*Aim of the task*
What is needed is an exact copy of all the entries.

*Records to process*
DFT results

Within DFT (PBEsol), SrBe2N2 (1 0 0) (space group #140) (d_slab = 8.4 Å) is found to have a surface energy σ of 2.25 J m⁻².

A 2D sheet of ZrSnSe4 was studied in optB86b-vdW, where its WF equals 6.07 eV.

Ru4RhAl5 (space group #123) was studied in DFT (PBEsol), where its elastic tensor component C33 equals 351.9 GPa, its elastic tensor component C44 equals 129.4 GPa, its ν_H equals 0.275, its longitudinal acoustic velocity (polycrystalline average) equals 6.781 km s⁻¹, its isotropic aggregate V_S equals 3.777 km s⁻¹ and its θ_D from elastic constants equals 530.4 K.

Within DFT (r2SCAN), MgBeSi2As4 (space group I-4) is found to have a formation enthalpy of -0.32 eV atom⁻¹.

AgCu6 (1 1 0) (space group #71) (d_slab = 4.2 Å) was studied in hybrid DFT (HSE06) (remark: doubtful), where its average DOS within approximately ±0.2 eV of the Fermi level equals 0.268 states/eV per atom.

Mn2Ga5 (1 0 0) (space group #127) (d_slab = 8.7 Å) was studied in hybrid DFT (HSE06), where its average DOS within approximately ±0.2 eV of the Fermi level equals 0.428 states/eV per atom, its near-E_F spin polarization equals -20.49 % and its largest on-site spin moment equals 4.068 μ_B.

Within DFT (r2SCAN), Si substituting for C (next to 3 Nb and 3 V) in TaNb4VC3 (space group P3m1) (1 in 12) is found to have a cell length a of 3.128 angstrom, a lattice parameter c of 14.71 angstrom, an average of the 6 shortest interatomic distances from the doping site of 2.337 angstrom and a per-atom volume change ΔV/V_0 of 2.171 %.

Ni at the Cu position (NiCu) in Au5CuBi (space group #123) (1/4 substitution) was studied in r2SCAN+rVV10, where its average DOS within approximately ±0.4 eV of the Fermi level equals 0.392 states/eV per atom.

Within HISS, Ti2PdCu2Zn2 (space group #166) is found to have a calculated E_g of 0.00 eV.

A sheet of InRhF6 (space group C2/m) (3 layers) was studied in optB88-vdW, where its electron affinity χ equals 6.00 eV.

Experiment gives GaTaO4 (P2/c) a = 4.592, b = 5.569, c = 4.965 Å (powder, Rietveld refinement, on the paper's own axes). wolframite-type GaTaO4 (space group P2/c) was studied in hybrid DFT (HSE06), where its cell length a equals 4.596 angstrom, its lattice parameter b equals 5.572 angstrom, its lattice parameter c equals 4.963 angstrom and its angle β between the conventional lattice vectors a and c equals 90.40 deg.

The (110) surface of BaMg3 (space group Fm-3m) (5.5 Å film) was studied in DFT (r2SCAN) (remark: doubtful), where its average DOS within approximately ±0.2 eV of the Fermi level equals 0.887 states/eV per atom.

Within SOGGA, Ni at the Cu position (NiCu) in CsCu4S3 (space group #123) (1/16 substitution) is found to have an average DOS within approximately ±0.4 eV of the Fermi level of 0.545 states/eV per atom, a near-E_F spin polarization of -5.07 %, a total magnetic moment per cell of 1.274 μ_B and a largest on-site spin moment of 0.613 μ_B.

Within hybrid DFT (HSE06), RuRh3 (space group #221) (remark: doubtful: it includes the strain energy of another functional's geometry) is found to have a formation enthalpy of 0.06 eV atom⁻¹.

CaMgIn (1 0 0) (space group #62) (d_slab = 7.7 Å) was studied in hybrid DFT (HSE06), where its calculated E_g equals 0.00 eV.

The (100) surface of Na2TlNbO4 (space group I-42m) (8.8 Å film) was studied in DFT (r2SCAN), where its ionization energy equals 6.34 eV.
Calculated properties

compound; space group; method; net magnetization [Bohr magnetons per atom]
Yb₅Rh₄Ge₁₀; P4/mbm; r2SCAN; 0.00
AgNb₂O₆; P2₁/c; r2SCAN; 0.00
K₂Li₃IrO₆; C2/m; r2SCAN; 0.00
C₁₀H₁₄MnN₄O₈; P1̄; r²SCAN+rVV10; 0.14
K5Np2F12; P-1; r²SCAN+U; 0.37
MnCoAs₂; P3̄m1; r2SCAN; 1.07
Na₄LiCoF₈; Cmmm; r²SCAN+U; 0.00
CeCu₆O₈I; Fm3̄m; r2SCAN; 0.06
RbK₂MnS₄; I4̄2m; r²SCAN+rVV10; 0.00
Sr₂MnSn₂O₈; C2/m; r²SCAN+U; 0.00
K₆MnTe₄; P6₃mc; r²SCAN+rVV10; 0.00
Ni₁₅CuGe₄; P4/mmm; r2SCAN; 0.17
Co₂PaO₆; P3̄1m; r²SCAN+U; 0.00
Ag₃SeF₈; C222; r2SCAN; 0.00
Y₂AgIn₃; Fmmm; r2SCAN; 0.07
MoFeNi₁₄; P4/mmm; r2SCAN; 0.68
CsMn2SnBr8; P-3; r²SCAN+U+rVV10; 0.75
ZnZr₂F₁₁; C2/c; r2SCAN; 0.07
Sr3Pa2PuAs6; C2/m; r²SCAN+rVV10; 0.50
NaCePuCl₆; P4₂nm; r²SCAN+U; 0.78
MoFe₁₁C₄; P1; r2SCAN; 1.63
Ba₅Sr₂Au₄; C2/m; r2SCAN; 0.03
Gd6PuO12; R-3; r²SCAN+U; 0.00
AgHgNpCl6; P312; r²SCAN+rVV10; 0.44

*Exercise answer*
DFT results

Within DFT (PBEsol), SrBe2N2 (1 0 0) (space group #140) (d_slab = 8.4 Å) is found to have a surface energy σ of 2.25 J m⁻².

A 2D sheet of ZrSnSe4 was studied in optB86b-vdW, where its WF equals 6.07 eV.

Ru4RhAl5 (space group #123) was studied in DFT (PBEsol), where its elastic tensor component C33 equals 351.9 GPa, its elastic tensor component C44 equals 129.4 GPa, its ν_H equals 0.275, its longitudinal acoustic velocity (polycrystalline average) equals 6.781 km s⁻¹, its isotropic aggregate V_S equals 3.777 km s⁻¹ and its θ_D from elastic constants equals 530.4 K.

Within DFT (r2SCAN), MgBeSi2As4 (space group I-4) is found to have a formation enthalpy of -0.32 eV atom⁻¹.

AgCu6 (1 1 0) (space group #71) (d_slab = 4.2 Å) was studied in hybrid DFT (HSE06) (remark: doubtful), where its average DOS within approximately ±0.2 eV of the Fermi level equals 0.268 states/eV per atom.

Mn2Ga5 (1 0 0) (space group #127) (d_slab = 8.7 Å) was studied in hybrid DFT (HSE06), where its average DOS within approximately ±0.2 eV of the Fermi level equals 0.428 states/eV per atom, its near-E_F spin polarization equals -20.49 % and its largest on-site spin moment equals 4.068 μ_B.

Within DFT (r2SCAN), Si substituting for C (next to 3 Nb and 3 V) in TaNb4VC3 (space group P3m1) (1 in 12) is found to have a cell length a of 3.128 angstrom, a lattice parameter c of 14.71 angstrom, an average of the 6 shortest interatomic distances from the doping site of 2.337 angstrom and a per-atom volume change ΔV/V_0 of 2.171 %.

Ni at the Cu position (NiCu) in Au5CuBi (space group #123) (1/4 substitution) was studied in r2SCAN+rVV10, where its average DOS within approximately ±0.4 eV of the Fermi level equals 0.392 states/eV per atom.

Within HISS, Ti2PdCu2Zn2 (space group #166) is found to have a calculated E_g of 0.00 eV.

A sheet of InRhF6 (space group C2/m) (3 layers) was studied in optB88-vdW, where its electron affinity χ equals 6.00 eV.

Experiment gives GaTaO4 (P2/c) a = 4.592, b = 5.569, c = 4.965 Å (powder, Rietveld refinement, on the paper's own axes). wolframite-type GaTaO4 (space group P2/c) was studied in hybrid DFT (HSE06), where its cell length a equals 4.596 angstrom, its lattice parameter b equals 5.572 angstrom, its lattice parameter c equals 4.963 angstrom and its angle β between the conventional lattice vectors a and c equals 90.40 deg.

The (110) surface of BaMg3 (space group Fm-3m) (5.5 Å film) was studied in DFT (r2SCAN) (remark: doubtful), where its average DOS within approximately ±0.2 eV of the Fermi level equals 0.887 states/eV per atom.

Within SOGGA, Ni at the Cu position (NiCu) in CsCu4S3 (space group #123) (1/16 substitution) is found to have an average DOS within approximately ±0.4 eV of the Fermi level of 0.545 states/eV per atom, a near-E_F spin polarization of -5.07 %, a total magnetic moment per cell of 1.274 μ_B and a largest on-site spin moment of 0.613 μ_B.

Within hybrid DFT (HSE06), RuRh3 (space group #221) (remark: doubtful: it includes the strain energy of another functional's geometry) is found to have a formation enthalpy of 0.06 eV atom⁻¹.

CaMgIn (1 0 0) (space group #62) (d_slab = 7.7 Å) was studied in hybrid DFT (HSE06), where its calculated E_g equals 0.00 eV.

The (100) surface of Na2TlNbO4 (space group I-42m) (8.8 Å film) was studied in DFT (r2SCAN), where its ionization energy equals 6.34 eV.
Calculated properties

compound; space group; method; net magnetization [Bohr magnetons per atom]
Yb₅Rh₄Ge₁₀; P4/mbm; r2SCAN; 0.00
AgNb₂O₆; P2₁/c; r2SCAN; 0.00
K₂Li₃IrO₆; C2/m; r2SCAN; 0.00
C₁₀H₁₄MnN₄O₈; P1̄; r²SCAN+rVV10; 0.14
K5Np2F12; P-1; r²SCAN+U; 0.37
MnCoAs₂; P3̄m1; r2SCAN; 1.07
Na₄LiCoF₈; Cmmm; r²SCAN+U; 0.00
CeCu₆O₈I; Fm3̄m; r2SCAN; 0.06
RbK₂MnS₄; I4̄2m; r²SCAN+rVV10; 0.00
Sr₂MnSn₂O₈; C2/m; r²SCAN+U; 0.00
K₆MnTe₄; P6₃mc; r²SCAN+rVV10; 0.00
Ni₁₅CuGe₄; P4/mmm; r2SCAN; 0.17
Co₂PaO₆; P3̄1m; r²SCAN+U; 0.00
Ag₃SeF₈; C222; r2SCAN; 0.00
Y₂AgIn₃; Fmmm; r2SCAN; 0.07
MoFeNi₁₄; P4/mmm; r2SCAN; 0.68
CsMn2SnBr8; P-3; r²SCAN+U+rVV10; 0.75
ZnZr₂F₁₁; C2/c; r2SCAN; 0.07
Sr3Pa2PuAs6; C2/m; r²SCAN+rVV10; 0.50
NaCePuCl₆; P4₂nm; r²SCAN+U; 0.78
MoFe₁₁C₄; P1; r2SCAN; 1.63
Ba₅Sr₂Au₄; C2/m; r2SCAN; 0.03
Gd6PuO12; R-3; r²SCAN+U; 0.00
AgHgNpCl6; P312; r²SCAN+rVV10; 0.44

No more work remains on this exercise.